The foregoing considerations account for the curious contrasts and apparent anomalies which Mr. Goschen and others have noticed when comparing the collapse of our foreign trade with the simultaneous prosperity of our home trade. In 1883 our total foreign trade (Imports and Exports) was £731,041,000. In 1884 that foreign trade suddenly fell to £685,147,000—a diminution in the course of a few months of no less than £45,894,000! Such a drop as this from one year to another never before occurred in the history of British commerce. Even in 1878, a year of universally great commercial and agricultural prostration, our Imports and Exports only exhibited a decrease from the preceding year 1877, of 35 millions, viz., from £646,000,000 to £611,000,000. In proportion, then, we might have expected that the prosperity of the country would have received a far ruder check in 1884 than it did in 1878. But such has not been the case. On the contrary, the Income Tax returns show that the profits, both from trade and from agriculture, had increased, the increase being greater, as a percentage, on small than on large incomes. The savings of the people have continued to accumulate; pauperism has declined, and the consuming power of the country has been as great as ever except in the article of alcoholic liquors; and who is there that will repine at that exception?
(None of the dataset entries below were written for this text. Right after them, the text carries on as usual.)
Tl2CoCrF7 (Imma) by PBE+U => lattice parameter a 7.678 Å, unit cell dimension b 11.14 Å, cell parameter along the c axis 8.363 Å
Ga3PAs2 (P3m1), -3% uniaxial strain along [1-100] by GGA-PBEsol => electron effective mass m* 0.29 m0
IrPt2 (Immm), +2% biaxial strain in the (001) plane by revTPSS => calculated energy gap 0.00 eV
monoclinic ordered CuGaS0.5Se1.5 (C2, #5) by PET-OMAD-S (machine-learned potential) (remark: without LO-TO splitting) => ω_max(Γ) 316 1/cm
hexagonal Li3As (P63/mmc, #194) by GW (G₀W₀@PBEsol) => calculated energy gap 1.28 eV
Li2NbTaO6 (R-3) by SevenNet-l3i5 (machine-learned potential) => volume per atom 11.0 Å³/atom
tetragonal YIn2GaN4 (I4/mmm, #139), using the YSc2GaN4 cell parameters by r2SCAN meta-GGA => calculated lowest direct bandgap 1.232 eV
ZrTiO4 (P4/mmm) by r2SCAN meta-GGA => calculated energy gap 1.71 eV; vs experimental value: ZrTiO4 (alloy, Pbcn): band gap = 3.65 eV (diffuse reflectance at room temperature)
trigonal ordered MoS1.25Se0.75 (P3m1, #156) by PBE+D3(BJ) => hole eff. mass (directional harmonic avg.) 0.936 m0
trigonal NbWS2Te2 (P3m1, #156), uniaxial strain ∥ [11-20]: +3% by PBE+D3(BJ) => average lateral strain -0.594 %
Ta2W3Ge2Si8 (Fmm2), +1% biaxial strain in the (001) plane by r2SCAN meta-GGA => DOS within ~0.4 eV of EF 0.239 states/eV per atom, strain energy 3.956 meV per atom, mean in-plane stress (negative in compression) 4.421 GPa
rhombohedral LaGaSc2O6 (R3, #146) by GGA-PBE => E_form -3.03 eV per atom
γ-Ca2SiO4 (Pnma), -4.5% biaxial strain in the (001) plane by HSE06@PBE => calculated lowest direct bandgap 6.293 eV
tetragonal AgCuSn (I4/mmm, #139) by GGA-PBE => volume per atom 19.0 Å³/atom
rhombohedral Tl3AsSe3 (R3m, #160) by GGA-PBEsol => volume per atom 27.8 Å³/atom; vs experimental value: volume = 28.50 Å³/atom (diffraction)
monoclinic InGa3Al2N6 (Cm, #8), biaxial ε∥ = -1%, (001) plane by HSE06@PBE => calculated energy gap 2.90 eV
ScIn2BN4 (Pm) by PET-MAD-S 1.6 (machine-learned potential) => volume per atom 12.7 Å³/atom
cubic KCuCl3 (Pm-3m, #221) by optB88-vdW => calculated energy gap 0.00 eV
tetragonal ordered GaP0.75As0.25 (P-4m2, #115), biaxial ε∥ = -1.6%, (001) plane by r²SCAN+D3(BJ) => strain energy 5.080 meV per atom, mean in-plane stress (negative in compression) -2.462 GPa
Zr2SnMoS8 (P2/m) by GGA-PBEsol => DOS within ~0.4 eV of EF 0.292 states/eV per atom
Ag3CuNi2Sn2 (P-4m2), +0.8% biaxial strain in the (001) plane by GGA-PBEsol => volume per atom 15.4 Å³/atom
monoclinic Ru2PtNiGe4 (Pm, #6), uniaxial strain ∥ [100]: +1% by AM05 => DOS within ~0.4 eV of EF 0.435 states/eV per atom
CoC2N2S2, ultrathin sheet, uniaxially strained in-plane by +6%, normal to a shortest lattice vector by HSE03 => total magnetic moment per atom 0.14 μB/atom
cubic InBi (Fm-3m, #225) by DFT-LDA => volume per atom 29.3 Å³/atom; vs experimental value: InBi (P4/nmm): volume = 29.88 Å³/atom (diffraction)
monoclinic ordered Sn0.25Ge0.75S0.5Se0.5 (Pm, #6), uniaxial strain ∥ [010]: -2.4% by rev-vdW-DF2 => hole eff. mass (directional harmonic avg.) 0.410 m0, strain energy 2.257 meV per atom, uniaxial stress (tension positive) -1.286 GPa
orthorhombic tridymite (SiO2) (C2221, #20) by HSEsol => calculated energy gap 7.28 eV; vs experimental value: SiO2 (hexagonal, P3121): band gap = 8.9 eV (direct)
orthorhombic ordered Hf0.75Zr0.25O2 (Pmm2, #25), biaxial ε∥ = +0.75%, (100) plane by GGA-PBEsol => volume per atom 11.0 Å³/atom
hexagonal MgCu2VO4 (P-6m2, #187), biaxial ε∥ = -1%, (0001) plane by GGA-PBE => lattice parameter a 3.275 Å, cell parameter along the c axis 9.989 Å, calculated density 4.768 g/cm³, mean nearest-neighbor separation 1.928 Å, shortest bond length from V to its first coordination sphere 1.874 Å, largest V–ligand distance in the first coordination shell 1.891 Å
wurtzite CdTe (P63mc, #186) by GGA-PBE => wavenumber of the lowest-lying optical phonon at the Brillouin zone centre (negative if imaginary) 24.75 1/cm
rhombohedral ordered AlP0.5As0.5 (R3m, #160), +4.5% biaxial strain in (0001), no Poisson relaxation by GGA-PBEsol (remark: without LO-TO splitting) => ω_max(Γ) 388 1/cm
tetragonal ordered CsSnCl1.5Br1.5 (P-4m2, #115) by HSE06@PBE => calculated lowest direct bandgap 1.436 eV; vs experimental value: CsSnCl1.5Br1.5 (alloy, Pm-3m): band gap = 2.26 eV (diffuse reflectance)
WC-type ZrS by MACE-MPA-0 (machine-learned potential) => elastic stiffness c44 124.3 GPa, Poisson's ratio (Hill) 0.288, polycrystalline P-wave velocity 7.465 km s⁻¹, transverse acoustic velocity vT in polycrystalline form 4.071 km s⁻¹, Debye temperature from elastic wave velocities 518.5 K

Labour, save in the few and partial page 20 instances that we have pointed out, has been in better demand and has obtained, on the whole, better remuneration than before, while the retail traders of the country have enjoyed special prosperity. When have the masses, the labour-sellers, the pith and marrow of the nation, been so well off? The improvement in their diet, their dress, their education, their habits, their tastes, and their self-respect, must deeply impress those who remember the condition of the same classes some thirty, forty, or fifty years ago.

At first sight it appears difficult to reconcile this general well-being with the fact that its existence was simultaneous with an enormous falling-off in our foreign trade between the years 1883 and 1884. But further reflection shows us that the good harvest of 1884, as it was the direct and chief cause of our diminished foreign trade, so it also was the redeeming circumstance which counteracted the injurious effects of that diminution. Indeed, it not only cured the wound it made, but it also infused fresh strength and vigour into the social frame. True that some few suffered, but, through the impulse given to the home trade, its beneficial effects were widely diffused among the less affluent and more numerous classes of the country.